» Aim of the task
Of the entries below, return only those lines from the line with "a = 4.469 Å" to the line with "Nb_Ti defect, 1", exactly, both included.
++++ Given information
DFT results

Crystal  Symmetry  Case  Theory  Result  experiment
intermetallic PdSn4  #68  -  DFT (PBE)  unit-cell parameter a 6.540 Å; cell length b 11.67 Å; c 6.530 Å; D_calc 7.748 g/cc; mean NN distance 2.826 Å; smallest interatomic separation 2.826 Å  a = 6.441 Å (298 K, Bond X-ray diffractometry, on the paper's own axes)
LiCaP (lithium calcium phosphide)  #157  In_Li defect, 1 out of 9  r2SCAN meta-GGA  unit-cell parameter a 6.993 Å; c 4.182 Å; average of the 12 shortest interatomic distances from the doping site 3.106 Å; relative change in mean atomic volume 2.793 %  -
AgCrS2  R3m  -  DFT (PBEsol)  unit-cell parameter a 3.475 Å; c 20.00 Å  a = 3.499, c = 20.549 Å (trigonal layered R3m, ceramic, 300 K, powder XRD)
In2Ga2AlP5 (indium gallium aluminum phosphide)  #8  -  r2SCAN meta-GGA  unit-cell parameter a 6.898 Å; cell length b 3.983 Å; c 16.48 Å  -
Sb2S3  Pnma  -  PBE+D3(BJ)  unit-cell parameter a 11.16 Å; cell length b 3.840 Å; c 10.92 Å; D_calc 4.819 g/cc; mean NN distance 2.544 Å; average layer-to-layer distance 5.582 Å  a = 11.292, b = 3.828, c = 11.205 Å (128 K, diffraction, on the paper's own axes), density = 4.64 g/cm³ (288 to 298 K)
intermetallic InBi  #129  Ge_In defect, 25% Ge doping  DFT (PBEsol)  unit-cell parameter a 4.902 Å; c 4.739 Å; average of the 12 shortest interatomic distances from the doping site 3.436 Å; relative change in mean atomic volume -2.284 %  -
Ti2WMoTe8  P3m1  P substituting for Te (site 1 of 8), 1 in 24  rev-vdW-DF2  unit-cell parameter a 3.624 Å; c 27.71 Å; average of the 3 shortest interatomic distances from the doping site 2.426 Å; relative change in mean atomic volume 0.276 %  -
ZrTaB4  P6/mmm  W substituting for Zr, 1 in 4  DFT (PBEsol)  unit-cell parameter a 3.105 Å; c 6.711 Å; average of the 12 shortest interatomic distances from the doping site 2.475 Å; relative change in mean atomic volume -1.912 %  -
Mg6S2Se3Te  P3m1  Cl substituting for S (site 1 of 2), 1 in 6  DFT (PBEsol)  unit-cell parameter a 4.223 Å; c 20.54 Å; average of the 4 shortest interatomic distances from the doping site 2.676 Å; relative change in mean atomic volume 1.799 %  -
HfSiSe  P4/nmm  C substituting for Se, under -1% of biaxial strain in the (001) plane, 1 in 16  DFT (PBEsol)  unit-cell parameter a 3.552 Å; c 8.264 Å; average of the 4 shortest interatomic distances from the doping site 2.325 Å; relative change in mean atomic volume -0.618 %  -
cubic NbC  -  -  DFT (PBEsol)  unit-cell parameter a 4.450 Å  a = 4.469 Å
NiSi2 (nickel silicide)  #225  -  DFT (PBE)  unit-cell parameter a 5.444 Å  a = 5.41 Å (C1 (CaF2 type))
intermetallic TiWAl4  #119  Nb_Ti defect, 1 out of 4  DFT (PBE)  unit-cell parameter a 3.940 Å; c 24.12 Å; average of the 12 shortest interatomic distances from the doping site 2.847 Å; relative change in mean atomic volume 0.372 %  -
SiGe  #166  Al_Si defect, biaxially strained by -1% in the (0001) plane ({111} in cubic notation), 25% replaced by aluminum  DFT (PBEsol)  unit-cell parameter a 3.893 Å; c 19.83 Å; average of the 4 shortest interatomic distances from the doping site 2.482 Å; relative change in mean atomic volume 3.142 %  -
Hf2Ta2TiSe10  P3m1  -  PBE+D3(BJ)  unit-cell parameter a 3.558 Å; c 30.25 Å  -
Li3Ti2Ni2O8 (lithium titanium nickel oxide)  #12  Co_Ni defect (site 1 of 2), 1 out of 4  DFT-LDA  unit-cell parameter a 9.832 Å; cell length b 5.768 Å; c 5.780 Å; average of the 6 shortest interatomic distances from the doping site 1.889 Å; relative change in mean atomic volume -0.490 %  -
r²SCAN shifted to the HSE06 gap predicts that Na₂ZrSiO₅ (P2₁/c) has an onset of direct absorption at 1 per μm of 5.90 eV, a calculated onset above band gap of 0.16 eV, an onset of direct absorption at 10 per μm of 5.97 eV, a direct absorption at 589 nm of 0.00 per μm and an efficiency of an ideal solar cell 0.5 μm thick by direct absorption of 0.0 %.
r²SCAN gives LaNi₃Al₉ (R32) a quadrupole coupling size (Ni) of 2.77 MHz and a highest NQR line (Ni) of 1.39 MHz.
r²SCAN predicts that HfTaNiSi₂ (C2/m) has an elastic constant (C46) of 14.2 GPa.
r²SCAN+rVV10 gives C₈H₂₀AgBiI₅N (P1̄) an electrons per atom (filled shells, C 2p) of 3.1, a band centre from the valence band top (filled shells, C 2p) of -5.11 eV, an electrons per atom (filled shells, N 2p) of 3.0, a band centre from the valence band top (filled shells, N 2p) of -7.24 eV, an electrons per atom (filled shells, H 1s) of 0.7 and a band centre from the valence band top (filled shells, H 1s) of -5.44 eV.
++++++++
» Problem solution
cubic NbC  -  -  DFT (PBEsol)  unit-cell parameter a 4.450 Å  a = 4.469 Å
NiSi2 (nickel silicide)  #225  -  DFT (PBE)  unit-cell parameter a 5.444 Å  a = 5.41 Å (C1 (CaF2 type))
intermetallic TiWAl4  #119  Nb_Ti defect, 1 out of 4  DFT (PBE)  unit-cell parameter a 3.940 Å; c 24.12 Å; average of the 12 shortest interatomic distances from the doping site 2.847 Å; relative change in mean atomic volume 0.372 %  -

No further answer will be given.